The beauty rest has done her well: In a Hollywood recording studio in September, dressed in black jeans, platform heels and a bedazzled hoodie, Spears looks more like her former self than she has in years. She has makeup on, but it's faded just enough that it could be yesterday's. She says she's considering lopping off the weave she's worn since shaving her head in 2007, and when she counts up her tattoos — "Seven! Oh, my God, y'all!" — she falls back into the couch giggling, kicking her feet in the air.

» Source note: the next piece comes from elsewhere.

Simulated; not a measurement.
{"formula": "RbK2RuO4", "space_group": "I-4", "property": "altermagnetism and spin splitting", "method": {"name": "r²SCAN", "program": "dft", "known_error": "Its classing of a given order agreed with a second analysis for all 137 antiferromagnets in our tests, so it is as sure as the calculated order and structure."}, "notes": ["In the calculated order, spins are opposed in half of the Ru–Ru pairs at 6.09 Å and in all at 6.18 Å. The real crystal's pattern can be another.", "The remaining notes are on the crystal's structure and ground state.", "r²SCAN can choose the wrong magnetic order, or give one to a crystal that really has none."], "caution": "The crystal's structure or ground state is in some doubt; see the notes after the results.", "structure": {"cell": {"a": 6.184, "c": 8.49}, "sites": [["Rb", "2a", 0, 0, 0], ["K", "2b", 0, 0, 0.5], ["K", "2c", 0, 0.5, 0.25], ["Ru", "2d", 0, 0.5, 0.75], ["O", "8g", 0.1825, 0.2965, 0.6695]], "relaxed_in": "r²SCAN", "starting_structure": "a calculated one from the Alexandria database"}, "values": {"is_altermagnet": false, "largest_spin_moment_within_a_sphere_μB": 0.48}, "ground_state": {"method": "r²SCAN", "program": "dft", "energy_above_hull_meV_per_atom": 79, "magnetic_order": "antiferromagnetic"}, "notes_on_the_results": {"notes": ["It isn't an altermagnet, since a translation takes one spin's atoms to the other's, which makes the two spins' bands the same at every k-point. None of the orders that were searched is one.", "The remaining notes are on the crystal's structure and ground state.", "Without a U, the gap in r²SCAN of a compound with moments on an open d shell can be several times too narrow.", "The ground state leaves out spin–orbit coupling, which is strong on Ru, and can change or remove the moments, and with them the order and any gap."]}}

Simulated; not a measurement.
{"material": "amorphous SiO₂/largely crystalline HfO₂ with an oxide layer of 75% Dy and 25% La", "family": "dipole layers between amorphous silica and largely crystalline hafnia", "design": {"dopant": "La", "codopant": "Dy", "share": 75}, "added_cations_1e14_per_cm2": {"Dy": 5.44, "La": 1.81}, "method": "Learned potentials made this structure. NEP89 quenched the two films, and PET-MAD relaxed them, and then, with every mass set to 25 u, melted the middle of the stack at 5000 K, held it at 3200 K for 4.5 ps, cooled it to 1400 K in 9 ps and then to 100 K, and relaxed it. r²SCAN in our DFT code at 500 eV (PAW, Γ point, dipole correction) then relaxed it for up to 12 steps, towards 0.12 eV/Å. Atoms tagged 0 stayed where the potentials put them, and those tagged 2 moved as one body. The undoped stacks' and crystalline oxides' values were calculated beforehand in our DFT code, with the same PAW files. A threshold shift is the vacuum step of a blank, which is the same stack with a layer of HfO₂, less this stack's. The learned potential is poor for open 4f shells, so it melted Y in place of Dy, and only the DFT relaxation tells the two apart. There Dy is trivalent, with its 4f electrons held in the core, so their levels are left out of the gap.", "check_against_measurements": "This method missed its check: for six elements, differences between mean shifts were 0.32 V off, where 0.25 was allowed and predicting no change gives 0.44. That supports a large change's direction, and not its size. The other quantities are unchecked. Measured with Dy alone, in other stacks: about −0.25 V from a 1 nm cap, of which an unknown share reached the interface (Van Elshocht et al., Journal of Vacuum Science and Technology B 27, 209, 2009).", "limits": "There is no silicon channel, gate metal or fixed charge, and the layer was put at the interface by hand. The potentials have no explicit long-range electrostatics. PET-MAD's energies favour large dipoles more than r²SCAN's do, so it probably exaggerates differences between layers. The slab's free faces can set its gap. The melt's height is fixed by an assumed volume for each oxide, which the added thickness mostly repeats.", "note": "This is one small glass. Its step scatters from glass to glass by 0.6 to 1.2 V, depending on the layer, so only the mean of many is a prediction. A state's shares are as our DFT code divides it among the atoms, and another division would give other shares.", "caution": "Some of these results are doubtful; see the notes after them.", "zero_of_the_shifts": "The blank only adds HfO₂ to HfO₂, which should shift nothing, yet its vacuum step lies 0.26 ± 0.05 V from that of the stack with no layer, for an unknown cause. So the zero of these shifts is unsure by about that much, and those from the blank were mostly more negative than the measured ones.", "threshold_shift_of_all_cells_V": {"mean": -0.403, "standard_error": 0.076, "cells": 128, "mean_from_the_stack_with_no_layer": -0.138}, "r2SCAN": {"vacuum_step_hafnia_less_silica_eV": -0.6, "slab_gap_eV": 4.279, "highest_filled_state_shares": {"O": 0.93, "Si": 0.0, "Hf": 0.02, "Dy": 0.01, "La": 0.04}, "lowest_empty_state_shares": {"O": 0.4, "Si": 0.0, "Hf": 0.59, "Dy": 0.0, "La": 0.0}, "threshold_shift_V": -0.503, "largest_force_left_eV_per_angstrom": 0.096, "dopants": {"Dy": {"effective_coordination_number": 5.34, "oxygen_bond_angstrom": 2.252, "share_of_its_oxygens_on_Si": 0.37, "share_of_its_oxygens_on_Hf": 0.7}, "La": {"effective_coordination_number": 4.35, "oxygen_bond_angstrom": 2.355, "share_of_its_oxygens_on_Si": 0.62, "share_of_its_oxygens_on_Hf": 0.38}}, "Si_O_Si_bridges": 42, "oxygens_on_one_Si": 12, "O_O_bonds": 0}, "structure_from_the_learned_potentials": {"cell_angstrom": [10.5, 10.5, 29.0], "elements": "O Si O Si O O Si Si O Si O Si O O O O Si O O O O Si Si O O O Si O O O O O Si O O O O Si O O O O Si O O Si Si Si O O O Si O O Si O O O O O O Si Si O O O O O Si Si Si Si O O O O O Hf O Hf O Hf O O O O Hf O O O Hf O O O Hf Hf O O O O O Hf O O O Hf O O O O O Hf Hf Hf Hf Hf Hf O O Hf O O O O Hf Hf O Hf O O Hf O Hf O O O O Hf Hf Hf O O O O O Dy O La O Dy O O O O O La O O Dy Dy O O Dy Dy", "tags": "11000111100000111010100001100110101010001001010000001100100111111111110012121112111122121221121111122122122212211212212221221212222211112212121111111111111111111111", "positions_angstrom": [[8.309, 9.292, 14.211], [9.591, 1.716, 11.144], [5.775, 4.204, 5.476], [0.482, 7.724, 6.12], [7.397, 4.171, 7.486], [2.724, 3.7, 9.917], [6.785, 1.237, 10.572], [0.318, 9.723, 11.879], [6.978, 6.601, 13.122], [7.151, 4.893, 6.04], [1.87, 5.605, 8.355], [2.647, 4.184, 8.365], [4.549, 8.046, 6.378], [10.038, 4.964, 7.351], [6.906, 2.475, 9.551], [6.873, 5.405, 10.575], [6.249, 6.661, 9.812], [0.224, 9.252, 5.575], [7.51, 7.736, 9.75], [6.677, 8.81, 7.49], [8.047, 1.392, 11.615], [1.114, 0.074, 6.028], [10.056, 5.0, 5.72], [2.691, 8.866, 8.281], [0.391, 0.531, 7.396], [0.966, 9.249, 13.325], [2.615, 4.315, 11.419], [0.072, 7.45, 7.695], [1.223, 1.496, 5.247], [10.083, 5.725, 9.789], [7.71, 1.366, 15.773], [8.544, 4.627, 5.216], [2.638, 9.022, 9.915], [0.797, 4.043, 5.24], [3.19, 0.332, 12.793], [3.434, 2.932, 5.531], [6.936, 10.247, 9.854], [5.918, 7.465, 7.009], [4.088, 4.281, 7.63], [10.306, 6.548, 5.238], [2.76, 7.566, 10.641], [8.363, 1.619, 7.581], [0.286, 5.98, 8.376], [1.199, 5.097, 11.672], [2.669, 10.062, 6.081], [7.377, 5.337, 12.171], [9.507, 0.617, 8.204], [7.537, 9.067, 8.836], [5.611, 6.534, 8.301], [2.092, 7.518, 6.068], [8.942, 9.605, 8.308], [4.738, 3.371, 6.434], [9.951, 3.278, 11.128], [9.822, 1.186, 9.66], [7.131, 2.637, 7.971], [1.788, 3.089, 7.493], [9.017, 5.437, 12.127], [5.706, 2.26, 7.204], [6.842, 6.506, 6.072], [3.698, 7.38, 13.23], [5.385, 1.33, 11.348], [4.417, 1.319, 15.904], [3.878, 7.013, 11.673], [3.835, 5.386, 11.627], [2.821, 3.354, 12.665], [1.259, 9.605, 10.538], [5.29, 7.401, 10.904], [3.884, 9.942, 10.404], [4.45, 0.066, 11.824], [10.177, 4.89, 11.176], [1.808, 2.898, 5.856], [3.081, 8.616, 6.715], [3.37, 7.879, 18.385], [2.092, 8.962, 23.78], [7.671, 2.65, 18.226], [5.592, 8.959, 23.776], [5.548, 0.024, 20.058], [0.222, 6.473, 19.55], [9.126, 5.307, 20.158], [3.843, 2.562, 23.343], [10.332, 1.754, 15.292], [1.94, 4.186, 17.664], [9.576, 6.87, 15.098], [2.077, 5.614, 20.114], [3.845, 4.032, 21.952], [7.345, 4.03, 21.961], [7.345, 6.338, 19.64], [2.101, 6.518, 23.725], [8.484, 4.058, 15.556], [0.342, 4.034, 21.964], [7.342, 2.557, 23.347], [4.729, 2.308, 14.629], [5.291, 10.398, 15.803], [9.092, 6.518, 23.732], [3.84, 1.341, 19.566], [9.38, 9.483, 18.577], [0.172, 3.12, 17.915], [7.379, 10.255, 18.115], [2.16, 0.222, 20.151], [2.096, 3.71, 23.772], [7.346, 1.305, 21.761], [5.762, 3.88, 18.081], [3.851, 6.56, 21.766], [0.335, 1.308, 21.766], [3.668, 10.489, 18.072], [5.595, 5.149, 22.249], [0.34, 9.28, 21.967], [7.345, 6.558, 21.77], [1.629, 8.773, 15.961], [3.841, 9.28, 21.96], [9.09, 3.709, 23.78], [9.195, 2.609, 16.614], [1.998, 9.384, 17.874], [3.844, 7.811, 23.353], [10.232, 8.604, 14.974], [0.342, 7.813, 23.36], [9.092, 5.15, 22.256], [9.248, 9.287, 16.59], [5.594, 1.266, 23.712], [7.343, 7.81, 23.357], [3.841, 1.305, 21.761], [9.056, 0.378, 20.059], [7.345, 9.277, 21.962], [5.594, 6.516, 23.726], [7.37, 9.887, 15.879], [0.341, 2.562, 23.35], [5.72, 7.567, 19.597], [5.594, 10.394, 22.243], [0.345, 6.56, 21.775], [9.09, 8.961, 23.784], [2.091, 10.397, 22.249], [5.59, 3.708, 23.773], [7.152, 1.254, 19.576], [5.829, 4.591, 15.707], [0.779, 5.758, 17.828], [5.631, 5.113, 20.068], [2.091, 1.27, 23.717], [9.091, 10.397, 22.25], [3.956, 6.362, 19.568], [2.096, 5.15, 22.25], [0.659, 8.389, 19.05], [9.089, 1.267, 23.723], [5.536, 2.56, 19.662], [2.494, 2.764, 19.113], [0.429, 0.224, 18.021], [3.258, 9.292, 14.334], [3.947, 4.966, 18.05], [3.987, 4.727, 14.401], [4.755, 2.225, 17.226], [6.843, 2.915, 14.528], [6.554, 8.092, 16.439], [2.914, 0.727, 15.627], [0.116, 0.898, 12.109], [2.322, 3.926, 15.731], [8.774, 7.666, 19.161], [1.607, 1.936, 14.109], [6.753, 3.998, 12.734], [7.129, 5.42, 17.887], [5.365, 9.071, 18.16], [0.582, 1.719, 19.593], [9.4, 9.056, 11.63], [5.434, 9.595, 12.675], [7.393, 8.626, 12.337], [7.593, 6.144, 15.775]]}, "structure_after_r2SCAN": {"cell_angstrom": [10.5, 10.5, 29.0], "elements": "O Si O Si O O Si Si O Si O Si O O O O Si O O O O Si Si O O O Si O O O O O Si O O O O Si O O O O Si O O Si Si Si O O O Si O O Si O O O O O O Si Si O O O O O Si Si Si Si O O O O O Hf O Hf O Hf O O O O Hf O O O Hf O O O Hf Hf O O O O O Hf O O O Hf O O O O O Hf Hf Hf Hf Hf Hf O O Hf O O O O Hf Hf O Hf O O Hf O Hf O O O O Hf Hf Hf O O O O O Dy O La O Dy O O O O O La O O Dy Dy O O Dy Dy", "tags": "11000111100000111010100001100110101010001001010000001100100111111111110012121112111122121221121111122122122212211212212221221212222211112212121111111111111111111111", "positions_angstrom": [[8.446, 9.017, 13.996], [9.653, 1.674, 11.148], [5.775, 4.204, 5.476], [0.482, 7.724, 6.12], [7.397, 4.171, 7.486], [2.679, 3.626, 9.884], [6.828, 1.229, 10.586], [0.336, 9.629, 11.755], [6.995, 6.427, 13.081], [7.151, 4.893, 6.04], [1.87, 5.605, 8.355], [2.647, 4.184, 8.365], [4.549, 8.046, 6.378], [10.038, 4.964, 7.351], [6.915, 2.462, 9.551], [6.944, 5.353, 10.49], [6.294, 6.617, 9.778], [0.224, 9.252, 5.575], [7.539, 7.707, 9.704], [6.677, 8.81, 7.49], [8.098, 1.397, 11.623], [1.114, 0.074, 6.028], [10.056, 5.0, 5.72], [2.691, 8.866, 8.281], [0.391, 0.531, 7.396], [1.005, 9.043, 13.137], [2.655, 4.266, 11.376], [0.072, 7.45, 7.695], [1.223, 1.496, 5.247], [10.109, 5.674, 9.791], [7.778, 1.057, 15.517], [8.544, 4.627, 5.216], [2.714, 9.02, 9.903], [0.797, 4.043, 5.24], [3.26, 0.13, 12.718], [3.434, 2.932, 5.531], [6.957, 10.244, 9.855], [5.918, 7.465, 7.009], [4.088, 4.281, 7.63], [10.306, 6.548, 5.238], [2.836, 7.582, 10.663], [8.363, 1.619, 7.581], [0.286, 5.98, 8.376], [1.264, 5.091, 11.662], [2.669, 10.062, 6.081], [7.397, 5.203, 12.09], [9.507, 0.617, 8.204], [7.537, 9.067, 8.836], [5.611, 6.534, 8.301], [2.092, 7.518, 6.068], [8.942, 9.605, 8.308], [4.738, 3.371, 6.434], [10.074, 3.221, 11.167], [9.829, 1.202, 9.643], [7.131, 2.637, 7.971], [1.788, 3.089, 7.493], [9.034, 5.344, 12.092], [5.706, 2.26, 7.204], [6.842, 6.506, 6.072], [3.792, 7.168, 13.201], [5.443, 1.296, 11.39], [4.494, 1.005, 15.744], [3.949, 6.915, 11.627], [3.903, 5.309, 11.432], [2.9, 3.301, 12.604], [1.325, 9.619, 10.451], [5.369, 7.343, 10.899], [4.002, 9.911, 10.324], [4.554, -0.032, 11.778], [10.242, 4.841, 11.179], [1.808, 2.898, 5.856], [3.081, 8.616, 6.715], [3.482, 7.541, 18.113], [2.221, 8.591, 23.458], [7.775, 2.323, 17.941], [5.721, 8.589, 23.454], [5.678, -0.325, 19.753], [0.314, 6.158, 19.258], [9.245, 4.951, 19.844], [3.972, 2.191, 23.02], [10.421, 1.397, 15.082], [2.015, 3.902, 17.494], [9.714, 6.553, 14.84], [2.191, 5.22, 19.755], [3.974, 3.661, 21.629], [7.473, 3.66, 21.638], [7.483, 5.998, 19.331], [2.23, 6.148, 23.403], [8.583, 3.723, 15.215], [0.471, 3.664, 21.642], [7.47, 2.187, 23.025], [4.788, 2.01, 14.484], [5.352, 10.078, 15.576], [9.22, 6.147, 23.41], [3.987, 1.029, 19.253], [9.5, 9.149, 18.308], [0.267, 2.82, 17.655], [7.493, 9.926, 17.831], [2.285, -0.154, 19.799], [2.225, 3.34, 23.45], [7.475, 0.935, 21.439], [5.911, 3.567, 17.827], [3.979, 6.189, 21.444], [0.463, 0.938, 21.444], [3.825, 10.139, 17.802], [5.724, 4.778, 21.926], [0.469, 8.909, 21.644], [7.474, 6.187, 21.448], [1.733, 8.464, 15.766], [3.97, 8.909, 21.638], [9.219, 3.338, 23.458], [9.274, 2.312, 16.336], [2.124, 9.093, 17.703], [3.972, 7.44, 23.031], [10.355, 8.296, 14.769], [0.471, 7.443, 23.038], [9.221, 4.779, 21.934], [9.333, 8.947, 16.346], [5.722, 0.895, 23.39], [7.471, 7.439, 23.034], [3.97, 0.934, 21.438], [9.178, 0.046, 19.764], [7.473, 8.907, 21.64], [5.722, 6.145, 23.404], [7.47, 9.582, 15.65], [0.47, 2.191, 23.028], [5.84, 7.206, 19.311], [5.722, 10.023, 21.921], [0.473, 6.19, 21.452], [9.219, 8.59, 23.462], [2.22, 10.026, 21.927], [5.718, 3.337, 23.451], [7.268, 0.916, 19.288], [5.97, 4.2, 15.534], [0.848, 5.483, 17.527], [5.767, 4.752, 19.737], [2.219, 0.899, 23.395], [9.219, 10.027, 21.928], [4.082, 6.02, 19.259], [2.224, 4.78, 21.928], [0.761, 8.079, 18.826], [9.217, 0.896, 23.401], [5.678, 2.225, 19.424], [2.6, 2.429, 18.875], [0.52, -0.102, 17.733], [3.325, 9.079, 14.259], [4.076, 4.656, 17.727], [4.092, 4.547, 14.38], [4.836, 1.875, 17.084], [6.896, 2.569, 14.236], [6.654, 7.762, 16.167], [2.968, 0.466, 15.513], [0.155, 0.792, 12.067], [2.4, 3.636, 15.568], [8.898, 7.32, 18.86], [1.738, 1.74, 13.98], [6.744, 3.851, 12.565], [7.3, 5.087, 17.585], [5.488, 8.722, 17.893], [0.693, 1.378, 19.295], [9.419, 9.011, 11.403], [5.578, 9.499, 12.571], [7.458, 8.441, 12.187], [7.726, 5.832, 15.478]]}, "notes_on_the_results": {"known_limit": "Where our DFT code holds a lanthanide's 4f shell in the core, it uses pslibrary's PAW files with an added f projector. That projector was set by agreement with VASP, so a repeat in VASP isn't wholly independent. "}, "run_times": ["melt and quench of 2 cells with the learned potential PET-MAD, 64 runs (164 atoms): 2,496 to 7,906 s each on 4 vCPUs (AMD EPYC, Intel Xeon).", "r²SCAN relaxation in our DFT code, 128 runs (164 atoms): 144 to 1,318 s each on 16 vCPUs (AMD EPYC, Intel Xeon).", "HSE06 single point in our DFT code, 4 runs (164 atoms): 440 to 667 s each on 16 vCPUs (AMD EPYC)."]}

Spears has always been like this: silly, sweet, humble. She has never been very articulate, but she always tries to be accommodating. Tonight, she's listening to mixes and finishing work on a track called "Lace and Leather." When I ask how she knows if a song is going to be a hit, she says, "You just hear it, and you're like, oh, my God, if somebody else takes this song, you're gonna kill yourself, you know what I mean? Like, this one I'm doing tonight, I think it's good, and it's, like, really quirky and different and girly."

"A little naughty," says her manager, Larry Rudolph, 45, sitting nearby in a T-shirt and jeans.

"A little naugh-tay," Spears agrees, sounding half-embarrassed.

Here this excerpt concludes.